PESHAWAR: The grand gala of Kalash winter festival – Chitirmas – was celebrated on Saturday with much funfair and splendour.
Foreign tourists, who had come from different countries to the Kalash valley to have a glimpse of unique culture, traditions and religious rites, enjoyed various events during the 15-day gala in the scenic valley.
Member provincial Assembly from Chitral, Wazirzada, attended the concluding ceremony.
Khyber Pakhtunkhwa Chief Secretary Naveed Kamran Baloch and Malakand Division Commissioner Zaheer ul Islam and others accompanied the lawmaker.
The MPA praised the provincial government for the facilities provided to the tourists and the local Kalash community to celebrate the festival.
During Chitirmas or Chawmoss festival, which began on December 7 and continued till 22nd of the current month, the Kalash people organised a number of events including bonfire competitions, Mandahek, Sharaberayak and Savilakehari to celebrate the festival with religious zeal and zest.

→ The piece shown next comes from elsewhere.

DFT results

the aqueous cleavage of the Si-O bond of Si(OSiH3)F2-OSiH3 (a cluster model of SiO2) by acetic acid, 3 further explicit waters, etchant at 1 mol/L, associative path by ωB97M-V/C-PCM//B3LYP-D4 (remark: this method missed its lab check; in ωB97M-V/SMD it lies below a neighboring minimum, so is no barrier from that side) -> ΔG‡(TS1) vs. separated reactants (Si–O formation, 25 °C) 47.7 kJ mol⁻¹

Calculated properties

rev-vdW-DF2 gives Zr substituting for Ta (site 1 of 2) in TaWMoP3 (space group P-6m2) (1 in 6) an electronic DOS in a window of about ±0.4 eV centered on the Fermi energy of 0.425 states/eV per atom. TPSS gives Pt4Bi3SbAs4 (space group R3) an electronic DOS in a window of about ±0.4 eV centered on the Fermi energy of 0.232 states/eV per atom. HSE06 gives Cu_{Zn} in rhombohedral Rh2ZnSn4 (space group R-3m) (1-in-4 replacement) an electronic DOS in a window of about ±0.4 eV centered on the Fermi energy of 0.331 states/eV per atom. r2SCAN+SOC predicts that Ta_{Hf} in hexagonal HfZrN2 (space group P-6m2) (with 12.5% tantalum) has an electronic DOS in a window of about ±0.4 eV centered on the Fermi energy of 0.255 states/eV per atom. HISS gives Mg_{Ru} in hexagonal ruthenium monoboride (space group P-6m2) (1-in-18 replacement) an electronic DOS in a window of about ±0.4 eV centered on the Fermi energy of 0.165 states/eV per atom. PBEsol gives Li_{Zn} in rhombohedral ScZr2Rh4Zn (space group R-3m) (1-in-4 replacement) an electronic DOS in a window of about ±0.4 eV centered on the Fermi energy of 0.552 states/eV per atom. HSE06 gives a neutral Mg vacancy in SrMg2Ir4Si4 (space group I-42m) (33-atom cell) an electronic DOS in a window of about ±0.4 eV centered on the Fermi energy of 0.317 states/eV per atom. r2SCAN predicts that orthorhombic V6Ni3Pt (space group Amm2) has an electronic DOS in a window of about ±0.4 eV centered on the Fermi energy of 0.903 states/eV per atom. LDA gives a neutral Te vacancy (2-fold site) in TaPtTe5 (space group P21/m) (28-atom cell) an electronic DOS in a window of about ±0.4 eV centered on the Fermi energy of 0.363 states/eV per atom. HSEsol gives W2Ru2Cu3Ni (space group Fmmm) an electronic DOS in a window of about ±0.4 eV centered on the Fermi energy of 0.499 states/eV per atom. PBEsol gives Al substituting for Ga (site 1 of 2) in AgGa2Se4 (space group I-4) (1 in 10) an electronic DOS in a window of about ±0.4 eV centered on the Fermi energy of 0.633 states/eV per atom. r2SCAN gives neutral Fe_{Pd} (next to 4 Co, 4 Fe and 4 Pd) in tetragonal Fe2Co3Pd3 (space group P-4m2) (periodic cell with 32 atoms) an electronic DOS in a window of about ±0.4 eV centered on the Fermi energy of 0.653 states/eV per atom, a spin polarization ratio near the Fermi energy of -61.22 %, a total spin moment m_s of the cell of 53.41 Bohr magnetons and a maximum local spin moment of 3.293 Bohr magnetons. r2SCAN+D3(BJ) predicts that P_{S} (site 3 of 4) in orthorhombic TaNb2ReS8 (space group Imm2) (1-in-16 replacement) has an electronic DOS in a window of about ±0.4 eV centered on the Fermi energy of 0.372 states/eV per atom. r2SCAN gives a neutral Mg-on-Ag antisite (5-fold site) in Ba2MgAg3Sn4 (space group P-4m2) (30-atom cell) an electronic DOS in a window of about ±0.4 eV centered on the Fermi energy of 0.402 states/eV per atom. r2SCAN+rVV10 predicts that Ni substituting for Ag in Ti3AgCu4 (space group Pmm2) (1 in 4) has an electronic DOS in a window of about ±0.4 eV centered on the Fermi energy of 0.756 states/eV per atom. r2SCAN predicts that tetragonal Sc5As4Se (space group I4/m) has an electronic DOS in a window of about ±0.4 eV centered on the Fermi energy of 0.252 states/eV per atom. optB88-vdW gives TiNb2As (space group P1) an electronic DOS in a window of about ±0.4 eV centered on the Fermi energy of 0.843 states/eV per atom. optB88-vdW predicts that neutral V_{Zn} (site 1 of 2) in tetragonal HfTiIr2Co2Zn2 (space group P-4m2) (periodic cell with 32 atoms) (remark: doubtful: the average over energy may be far from the value at the Fermi level itself, and can even change the other way) has an electronic DOS in a window of about ±0.4 eV centered on the Fermi energy of 0.455 states/eV per atom. HSE06 gives tetragonal V4Al5 (space group I4/mmm) an electronic DOS in a window of about ±0.4 eV centered on the Fermi energy of 0.450 states/eV per atom, an elastic constant C11 of 266.7 GPa, an elastic constant C12 of 55.99 GPa, an elastic constant C13 of 118.5 GPa, an elastic constant C33 of 216.4 GPa and an elastic constant C44 of -61.46 GPa. HSE06 gives Al_{As} in orthorhombic Cu3AsTe4 (space group Pmn2_1) (1-in-4 replacement) an electronic DOS in a window of about ±0.4 eV centered on the Fermi energy of 0.253 states/eV per atom. HISS predicts that cubic GdPd4In (space group F-43m) has an electronic DOS in a window of about ±0.4 eV centered on the Fermi energy of 0.350 states/eV per atom, a spin polarization ratio near the Fermi energy of 10.04 % and a maximum local spin moment of 7.111 Bohr magnetons. SCAN+rVV10 gives cubic PdCu7 (space group Fm-3m) an electronic DOS in a window of about ±0.4 eV centered on the Fermi energy of 0.261 states/eV per atom. HSE12s gives NbGeAs (space group P4/nmm) an electronic DOS in a window of about ±0.4 eV centered on the Fermi energy of 0.214 states/eV per atom. SG4 gives orthorhombic LaPtAuGa2 (space group Cmme) an electronic DOS in a window of about ±0.4 eV centered on the Fermi energy of 0.589 states/eV per atom.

The festival began with bonfire competitions by Kalash children clad in colourful dresses and robes. They collected twigs and branches of pine trees and made bonfire to show off their skills in making high flames and smoke, which is meant to welcome peace, prosperity, minerals, green grass and love among the people of the indigenous tribe in the ensuing winter and spring seasons. The children, while holding green leaves and branches of trees, sang songs and performed chorus dance.
It followed Sharaberayak and Mandahek festivals. In Sharaberayak festival, the Kalash people make toy animals like cows, markhor and symbols of their ancestors from the flour and baked them in the fire. These toy animals then placed in the sun. Later, they are distributed among the relatives and well-wishers.
Similarly, Mandahek is another festival during which tree branches are set on fire and people observe five minute silence.
Then comes Savilakehari festival. Kalash men, women and children wearing new and colourful clothes gather at a place and sing love songs for each other. They dance together and praise each other.
Young Kalash girls wear boys’ dresses and boys clad themselves in girls clothes and dance in chorus. They express their feelings for each other and announce their marriage.
The community performed Shishaw and Gosnik rituals as well. After Shishaw rituals the Kalash community does not touch outsiders.
In Gosnik, three to five years old boys and girls wear new dresses with lots of walnut breads, fruits, gifts and locally made embroidered clothes. Their uncles bring goats and sheep to give them as gifts to their nieces and nephews.
The Tourism Department had made appropriate arrangements including installation of lighting system, provision of transport and other facilities so that the local community and tourists could celebrate the festival in a befitting manner.
Khyber Pakhtunkhawa Senior Minister for Sports, Tourism, Archaeology, Museums, Culture and Youth Affairs Muhammad Atif Khan had issued directives to the quarters concerned to provide every facility to the locals and foreign tourists.
He had also announced Rs560 million for highlighting the Kalash culture to the world.
The Kalasha winter festival “Chitirmas or Chawmoss” is the biggest festival of the year. The festival begins as winter starts around mid-December.
The festival is celebrated for the divine, the living and dead relatives, crops and the goats to be safeguarded, while the community, the village and the valley are purified prior to the coming year. Sighting a fox is a good omen and great efforts are made in this regard.
At dusk, torch-lit processions are taken out from all the nearby villages in Ramboor, Bamburet and Birrir valleys. The processions then culminate at the “Charsue”, which is the main customary dancing place. Most of the festivities are indoors where the local wine is handed around as the dance gathers momentum. It is carried out till late in the night round the bonfire.
On the other hand, the tribal elders sit on hilltops at dawn to watch the rising sun and declare the New Year.
Goat sacrificed are then made to the Godess “Jastak”, while blood from the animal is sprinkled at the temple Jastime.
When “Balimine”, another great god visits the Kalash valley once a year, sacrifices are made at his “Malosh Altar” too.